Pull each line with the string "Fermi" from the entries.

RECORDS PROVIDED START

DFT results

orthorhombic TaRh2 (space group Cmmm), (001) biaxial strain, ε = +0.8%; DFT-r2SCAN; volume per atom: 15 Å^3/atom
tetragonal Mo4WRu3 (space group I4/mmm); SCAN; volume per atom: 15 Å^3/atom
tetragonal germanium (space group P43212); Tersoff (force field); volume per atom: 22 Å^3/atom; vs measured: volume = 20.45 Å³/atom (diffraction)
monoclinic Mg3Zn2S3Se2 (space group Cm); DFT-PBEsol; calculated VBM–CBM gap: 2.2 eV
tetragonal AuIn5 (space group P4/mmm); DFT-HSE06 (remark: without LO-TO splitting); maximum zone-center phonon frequency (no LO-TO splitting): 105 cm⁻¹
tetragonal MgInZr8Cu2 (space group I4/mmm); DFT-PBEsol; lowest optical phonon frequency at Γ (imaginary shown as negative): 74.45 cm⁻¹
Heusler ZrPd2Al (space group Fm-3m), (001) biaxial strain, ε = +3%; MACE-MPA-0 (machine-learned potential) (remark: without LO-TO splitting); maximum zone-center phonon frequency (no LO-TO splitting): 244 cm⁻¹
cubic NiSnSb (space group F-43m); DFT-HSE06; calculated VBM–CBM gap: 0.0 eV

crystal  symmetry  functional  volume [Å³/atom]  experiment
Al3PAs2  Cmc21  SevenNet-0 (machine-learned potential)  22.6  -
PdAu3  P63/mmc  PET-OMAD-S (machine-learned potential)  16.3  -
Cd3S2Se  P63mc  HSE06  26.7  -
ScPdSi  Pnma  r2SCAN+SOC  16.5  -
Hg2Mg7ZnSe2Te8  Cm  GGA-PBEsol  31.6  -
CoInAgCu2  Cmcm  r²SCAN  14.7  -
SiS2  Pna21  GGA-PBEsol  21.5  SiS2 (I-42d): volume = 21.34 Å³/atom (diffraction)
CaZn3PS2Cl  Immm  r²SCAN  19.1  -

DFT results

| crystal | space group | system | functional | remark | result |
|---|---|---|---|---|---|
| C2 Si1 Ti1 | P6$_3$mc, #186 | (10$\bar{1}$0) plane strained biaxially by -3% | PBEsol on HSE06 bands with spin–orbit coupling | doubtful | electron mobility averaged over all directions at 300 K 358.2 cm²/Vs; average electron mobility μ$_e$ parallel to the strain plane at 300 K 286.4 cm²/Vs; out-of-plane electron mobility at 300 K under in-plane strain 501.9 cm²/Vs |
| antifluorite Rh$_2$As | - | - | MACE-MPA-0 (machine-learned potential) | - | lowest ω$_{opt}$(Γ) (< 0 if imaginary) 219.6 cm^-1 |
| Ba2 O6 Pb1 Sn1 | C2/m, #12 | - | GGA-PBEsol | - | calculated smallest direct gap 0.596 eV |
| Ca3 F8 Pb1 | Pm$\bar{3}$m, #221 | - | r²SCAN | - | reciprocal of the direction-averaged inverse hole effective mass 2.273 m0; highest Γ-point phonon frequency of the simulation cell 397.1 cm^-1; ΔH$_{mix}$ relative to CaF$_2$ (Fm$\bar{3}$m) and PbF$_2$ (Fm$\bar{3}$m) 19.95 meV per atom |
| Ba2 O6 Se1 Zn1 | Fm$\bar{3}$m, #225 | (001) plane strained biaxially by +1.2% | B1WC | - | calculated smallest direct gap 1.194 eV; strain-induced change in total energy 1.250 meV per atom; average in-plane stress (σ$_{xx}$ + σ$_{yy}$)/2 (tensile > 0) 1.455 GPa |
| Al1 Ce2 O6 Ti1 | R$\bar{3}$, #148 | - | MACE-MPA-0 (machine-learned potential) | doubtful: the cell is unstable against strain in DFT | single-crystal elastic constant C44 69.83 GPa; polycrystalline Poisson's ratio ν (Hill average) 0.347; longitudinal sound speed in the polycrystalline material 6.326 km/s; S-wave velocity of the polycrystalline material 3.063 km/s; Debye temperature Θ$_D$ from the average sound velocity 454.0 K |
| In4NAs3 | R3m | -2.4% biaxial strain in the (0001) plane, other dimensions held | HSE | - | DOS within ~0.2 eV of E$_F$ 0.063 states/eV per atom; strain-induced change in total energy 14.23 meV per atom; average in-plane stress (σ$_{xx}$ + σ$_{yy}$)/2 (tensile > 0) -3.986 GPa |
| LaHAt2 | P63/mmc | - | TASK | - | reciprocal of the direction-averaged inverse hole effective mass 1.252 m0 |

First-principles data

Q: What does DFT-r2SCAN give for Sc2ZrGa4 [Immm]?
A: The average spin moment per Sc atom including induced moments is 0.36 Bohr magnetons.

Task: estimate the DFT-r2SCAN result for rhombohedral Mg3Rh4Si [R-3m, rhombohedral].
Answer: density of states at the Fermi level 0.29 per eV per atom

Task: estimate the DFT-r2SCAN result for SrGeO4H2 [I-42d].
Answer: effective hole mass parallel to the ab plane 4.5 mₑ and c-axis hole effective mass 22 mₑ

Q: What does r²SCAN+rVV10 give for V4MoSe10 [R3m]?
A: The elastic stiffness constant C11 is 153 GPa, the elastic stiffness constant C12 is 47.2 GPa, the elastic stiffness constant C13 is 12.2 GPa, the elastic stiffness constant C33 is 41.9 GPa, the elastic stiffness constant C44 is 12.0 GPa and the elastic stiffness constant C14 is -2.9 GPa.

Q: What does r²SCAN+rVV10 give for monoclinic Br6GeZn2 [C2/c, monoclinic]?
A: The formation energy is -0.82 eV/atom.

Task: estimate the DFT-r2SCAN result for monoclinic CaH2O2 [P2_1/c, monoclinic].
Answer: electronic band gap at the r2SCAN level without SOC 5.17 eV

Task: estimate the DFT-r2SCAN result for rhombohedral BaCa2O8P2 [R-3, rhombohedral].
Answer: elastic stiffness constant C15 -3.0 GPa

Q: What does r²SCAN shifted to the HSE06 gap + spin-orbit coupling give for tetragonal BaLi2O7Pa2 [I4/mmm, tetragonal]?
A: The long-wavelength limit of the optical refractive index n∞ is 1.92, the electronic contribution to the dielectric constant is 3.69, the refractive index at a wavelength of 589 nm is 1.96, the Δn(λ → ∞) is 0.046, the 589 nm birefringence is 0.048 and the Abbe number is 38.

Q: What does DFT-HSE06 give for monoclinic C22H12Cl2 [P2_1/c, monoclinic]?
A: The theoretical band-gap energy is 1.06 eV.

Task: estimate the DFT-r2SCAN result for tetragonal Ir2NbZn [I4/mmm, tetragonal].
Answer: bare conduction-electron plasma energy Ep 5.48 eV, lowest unscreened intraband plasma energy over electric-field directions 3.35 eV, lowest-energy plasmon 14.20 eV, solar absorptance of an opaque sample 43 %, luminous transmittance T_lum for a 10 nm thin film 16 % and width of the energy range where the principal components of Re ε differ in sign 0.72 eV

Task: estimate the DFT-r2SCAN result for orthorhombic CuPdZn3 [Pnma, orthorhombic].
Answer: ωp 7.32 eV, r.m.s. Fermi speed 10.0 ×10⁵ m/s, ρλ 9.63 ×10⁻¹⁶ Ω m², smallest intraband plasma frequency 6.99 eV, ωp,max 7.61 eV and ρλ product along the best axis 8.78 ×10⁻¹⁶ Ω m²

Q: What does DFT-r2SCAN give for tetragonal Au8Sb [I4/mmm, tetragonal]?
A: The ρλ along the worst axis is 15.3 ×10⁻¹⁶ Ω m².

RECORDS PROVIDED END

* [COMPLETED EXERCISE]:
Answer: density of states at the Fermi level 0.29 per eV per atom
Answer: ωp 7.32 eV, r.m.s. Fermi speed 10.0 ×10⁵ m/s, ρλ 9.63 ×10⁻¹⁶ Ω m², smallest intraband plasma frequency 6.99 eV, ωp,max 7.61 eV and ρλ product along the best axis 8.78 ×10⁻¹⁶ Ω m²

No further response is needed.